Chicken, it seems, has a little more moisture, and it acts more like ground
beef when mixed together with other ingredients for patties. Add the pesto for
even more moisture, and the Churkey Burger becomes a hearty and satisfying
alternative to the usual burger fare. Now here’s a tip for a delicious
condiment for your Churkey Burger: If you have some leftover pesto, let it
drain through a sieve to get most of the olive oil out. Place the pesto in a
bowl, add a little mayonnaise and stir. It makes a wonderful slather on your
bread and the perfect complement to the burger.
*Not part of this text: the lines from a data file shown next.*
Simulation summary

According to r2SCAN+rVV10, Fr2KNbTe4 [I-42m, no. 121] has a V_zz(Fr) of -22.6 ×10²¹ V/m², an asymmetry parameter η of the Fr EFG tensor of 0.58, a V_zz(K) of -2.31 ×10²¹ V/m², an asymmetry parameter η of the K EFG tensor of 0.00, a modulus of the potassium nuclear quadrupole coupling e²Qq/h of 3.37 MHz and a highest nuclear quadrupole resonance frequency of potassium of 1.69 MHz.
According to r²SCAN, potassium fluoroselenite [P2_1/m, no. 11] has a V_zz(K) of -1.01 ×10²¹ V/m², an asymmetry parameter η of the K EFG tensor of 0.01, a modulus of the potassium nuclear quadrupole coupling e²Qq/h of 1.48 MHz, a highest nuclear quadrupole resonance frequency of potassium of 0.739 MHz, a V_zz(Se) of -40.2 ×10²¹ V/m² and an asymmetry parameter η of the Se EFG tensor of 0.87.
At the r²SCAN level, Zn2Ga [Pnma] shows a V_zz(Ga) of -10.9 ×10²¹ V/m², an asymmetry parameter η of the Ga EFG tensor of 0.24, a modulus of the gallium nuclear quadrupole coupling e²Qq/h of 45.1 MHz and a highest nuclear quadrupole resonance frequency of gallium of 22.8 MHz.
According to r²SCAN, alpha-anhydrous beryllium sulfate has a V_zz(Be) of -0.028 ×10²¹ V/m², an asymmetry parameter η of the Be EFG tensor of 0.00, a modulus of the beryllium nuclear quadrupole coupling e²Qq/h of 0.036 MHz, a highest nuclear quadrupole resonance frequency of beryllium of 0.018 MHz, a V_zz(S) of -0.72 ×10²¹ V/m² and an asymmetry parameter η of the S EFG tensor of 0.00.
At the r²SCAN level, NbFeGa [Imma, no. 74] shows a V_zz(Nb) of 2.68 ×10²¹ V/m², an asymmetry parameter η of the Nb EFG tensor of 0.71, a modulus of the niobium nuclear quadrupole coupling e²Qq/h of 20.7 MHz, a highest nuclear quadrupole resonance frequency of niobium of 3.31 MHz, a V_zz(Fe) of -2.56 ×10²¹ V/m² and an asymmetry parameter η of the Fe EFG tensor of 0.31.
At the r²SCAN level, TiNb4Tc5 [P4/mmm] shows a V_zz(Ti) of -0.31 ×10²¹ V/m², an asymmetry parameter η of the Ti EFG tensor of 0.00, a modulus of the titanium nuclear quadrupole coupling e²Qq/h of 1.86 MHz and a highest nuclear quadrupole resonance frequency of titanium of 0.399 MHz.
At the r2SCAN+rVV10 level, CsAcSiSe4 [P2_1/m, no. 11] shows a V_zz(Cs) of 5.42 ×10²¹ V/m², an asymmetry parameter η of the Cs EFG tensor of 0.72, a modulus of the cesium nuclear quadrupole coupling e²Qq/h of 0.450 MHz, a highest nuclear quadrupole resonance frequency of cesium of 0.091 MHz, a V_zz(Ac) of -18.2 ×10²¹ V/m² and an asymmetry parameter η of the Ac EFG tensor of 0.68.
At the r2SCAN+U level, Li6CuB4O10 [P1, no. 1] shows a V_zz(Cu) of -11.5 ×10²¹ V/m², an asymmetry parameter η of the Cu EFG tensor of 0.21, a modulus of the copper nuclear quadrupole coupling e²Qq/h of 61.0 MHz and a highest nuclear quadrupole resonance frequency of copper of 30.7 MHz.
At the r2SCAN+rVV10 level, Na6SrCl8 [Fm-3m, no. 225] shows a V_zz(Na) of -0.115 ×10²¹ V/m², an asymmetry parameter η of the Na EFG tensor of 0.90, a modulus of the sodium nuclear quadrupole coupling e²Qq/h of 0.290 MHz, a highest nuclear quadrupole resonance frequency of sodium of 0.164 MHz and a V_zz(Sr) of 0.00 ×10²¹ V/m².
According to r2SCAN+rVV10, K2YPaSe4 [P2/m, no. 10] has a V_zz(Y) of 0.68 ×10²¹ V/m² and an asymmetry parameter η of the Y EFG tensor of 0.09.
According to r²SCAN, Sr3AlN3 [P6_3/m, no. 176] has a V_zz(Sr) of 12.0 ×10²¹ V/m², an asymmetry parameter η of the Sr EFG tensor of 0.08, a modulus of the strontium nuclear quadrupole coupling e²Qq/h of 88.9 MHz, a highest nuclear quadrupole resonance frequency of strontium of 14.8 MHz, a V_zz(Al) of 6.95 ×10²¹ V/m² and an asymmetry parameter η of the Al EFG tensor of 0.00.
At the r2SCAN+rVV10 level, SrLa2P [R3m, no. 160] shows a V_zz(Sr) of -2.53 ×10²¹ V/m², an asymmetry parameter η of the Sr EFG tensor of 0.00, a modulus of the strontium nuclear quadrupole coupling e²Qq/h of 18.7 MHz, a highest nuclear quadrupole resonance frequency of strontium of 3.11 MHz, a V_zz(P) of 0.50 ×10²¹ V/m² and an asymmetry parameter η of the P EFG tensor of 0.00.
According to r2SCAN+rVV10, AgGaSnSe4 [I-4, no. 82] has a V_zz(Sn) of -2.11 ×10²¹ V/m², an asymmetry parameter η of the Sn EFG tensor of 0.00, a V_zz(Se) of -25.5 ×10²¹ V/m² and an asymmetry parameter η of the Se EFG tensor of 0.88.
At the r²SCAN level, Sr2PtGaN [P2_1/m, no. 11] shows a V_zz(Ga) of 15.2 ×10²¹ V/m², an asymmetry parameter η of the Ga EFG tensor of 0.85, a modulus of the gallium nuclear quadrupole coupling e²Qq/h of 62.8 MHz, a highest nuclear quadrupole resonance frequency of gallium of 34.9 MHz, a V_zz(N) of 2.19 ×10²¹ V/m² and an asymmetry parameter η of the N EFG tensor of 0.20.
According to r2SCAN+rVV10, double perovskite cesium sodium lanthanum chloride has a V_zz(Cs) of 0.00 ×10²¹ V/m², a V_zz(Na) of 0.00 ×10²¹ V/m², a V_zz(La) of 0.00 ×10²¹ V/m², a V_zz(Cl) of 1.27 ×10²¹ V/m², an asymmetry parameter η of the Cl EFG tensor of 0.00 and a modulus of the chlorine nuclear quadrupole coupling e²Qq/h of 2.52 MHz.
At the r2SCAN+rVV10 level, HgCdS2 [I-42d, no. 122] shows a V_zz(Cd) of -0.31 ×10²¹ V/m², an asymmetry parameter η of the Cd EFG tensor of 0.00, a V_zz(S) of -2.54 ×10²¹ V/m², an asymmetry parameter η of the S EFG tensor of 0.97, a modulus of the sulfur nuclear quadrupole coupling e²Qq/h of 4.27 MHz and a highest nuclear quadrupole resonance frequency of sulfur of 2.45 MHz.
According to r²SCAN, Ba2Pd4GaAs3 [P-4m2, no. 115] has a V_zz(Ba) of 0.73 ×10²¹ V/m², an asymmetry parameter η of the Ba EFG tensor of 0.64, a modulus of the barium nuclear quadrupole coupling e²Qq/h of 4.19 MHz, a highest nuclear quadrupole resonance frequency of barium of 2.23 MHz, a V_zz(Ga) of -2.69 ×10²¹ V/m² and an asymmetry parameter η of the Ga EFG tensor of 0.00.
According to r²SCAN, LiPb2InO6 [R3, no. 146] has a V_zz(Li) of 0.056 ×10²¹ V/m², an asymmetry parameter η of the Li EFG tensor of 0.00, a modulus of the lithium nuclear quadrupole coupling e²Qq/h of 0.054 MHz, a highest nuclear quadrupole resonance frequency of lithium of 0.027 MHz, a V_zz(In) of 4.78 ×10²¹ V/m² and an asymmetry parameter η of the In EFG tensor of 0.00.
At the r2SCAN+rVV10 level, Mg3InBi [Cmcm, no. 63] shows a V_zz(In) of -4.43 ×10²¹ V/m², an asymmetry parameter η of the In EFG tensor of 0.96, a modulus of the indium nuclear quadrupole coupling e²Qq/h of 82.7 MHz, a highest nuclear quadrupole resonance frequency of indium of 12.7 MHz, a V_zz(Bi) of 27.7 ×10²¹ V/m² and an asymmetry parameter η of the Bi EFG tensor of 0.33.
At the r²SCAN level, Ag4Sn [I4/m, no. 87] shows a V_zz(Ag) of 0.86 ×10²¹ V/m², an asymmetry parameter η of the Ag EFG tensor of 0.51, a V_zz(Sn) of 1.49 ×10²¹ V/m² and an asymmetry parameter η of the Sn EFG tensor of 0.00.
According to r2SCAN+rVV10, Zn2(TeO3)Cl2 [Pccn, no. 56] has a V_zz(Te) of -47.1 ×10²¹ V/m² and an asymmetry parameter η of the Te EFG tensor of 0.11.
At the r²SCAN level, CaPdZnAl [R3m, no. 160] shows a V_zz(Ca) of -3.07 ×10²¹ V/m², an asymmetry parameter η of the Ca EFG tensor of 0.00, a modulus of the calcium nuclear quadrupole coupling e²Qq/h of 3.03 MHz, a highest nuclear quadrupole resonance frequency of calcium of 0.648 MHz, a V_zz(Pd) of 9.02 ×10²¹ V/m² and an asymmetry parameter η of the Pd EFG tensor of 0.00.
At the r2SCAN+U level, Cs3MnF7 [P4/mbm, no. 127] shows a V_zz(Mn) of -0.38 ×10²¹ V/m², an asymmetry parameter η of the Mn EFG tensor of 0.68, a modulus of the manganese nuclear quadrupole coupling e²Qq/h of 3.06 MHz and a highest nuclear quadrupole resonance frequency of manganese of 0.854 MHz.
According to r2SCAN+rVV10, BaSrPb2Br8 [Pmmm] has a V_zz(Ba) of 1.10 ×10²¹ V/m², an asymmetry parameter η of the Ba EFG tensor of 0.86, a modulus of the barium nuclear quadrupole coupling e²Qq/h of 6.30 MHz, a highest nuclear quadrupole resonance frequency of barium of 3.52 MHz, a V_zz(Sr) of 0.89 ×10²¹ V/m² and an asymmetry parameter η of the Sr EFG tensor of 0.39.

Dive in and enjoy!

THE GARDEN CHURKY BURGER

Ingredients:

– 1 lb. ground turkey

– 1 lb. ground chicken

– 4 heaping tablespoons pesto

– 1 red onion

– 4 tablespoons olive oil, divided

– 1/4 teaspoon crushed red

   pepper, or more to
taste

– 1 teaspoon salt

– 1 teaspoon pepper

– Oil for cooking burgers

– 2 large tomatoes, sliced

– 1 avocado, sliced thin

– 2 cups arugula, spring mix or

   romaine leaves

– Mayonnaise, optional

– Slices of cheese, optional

– Hamburger buns or rolls

Directions:

Slice red onion into 1/4-inch rings. In a sauté pan with two
tablespoons of olive oil, sauté onion rings until soft. Let the onions cool.
Set aside half of the onion rings for burgers, and dice the remainder of the
onions rings fine. In a bowl, combine turkey, chicken, pesto, cooled diced
onions, red pepper, salt and pepper. Mix until well combined. Make burger
patties (approximately eight). In a large skillet, heat remaining two
tablespoons of olive oil. Cook patties until browned on both sides and patties
are thoroughly done. To build the burger, slather a little mayonnaise on the
bread if desired, then layer with a slice or two of cheese, churkey burger,
avocado, tomatoes and sautéed onion rings. Top with arugula if desired.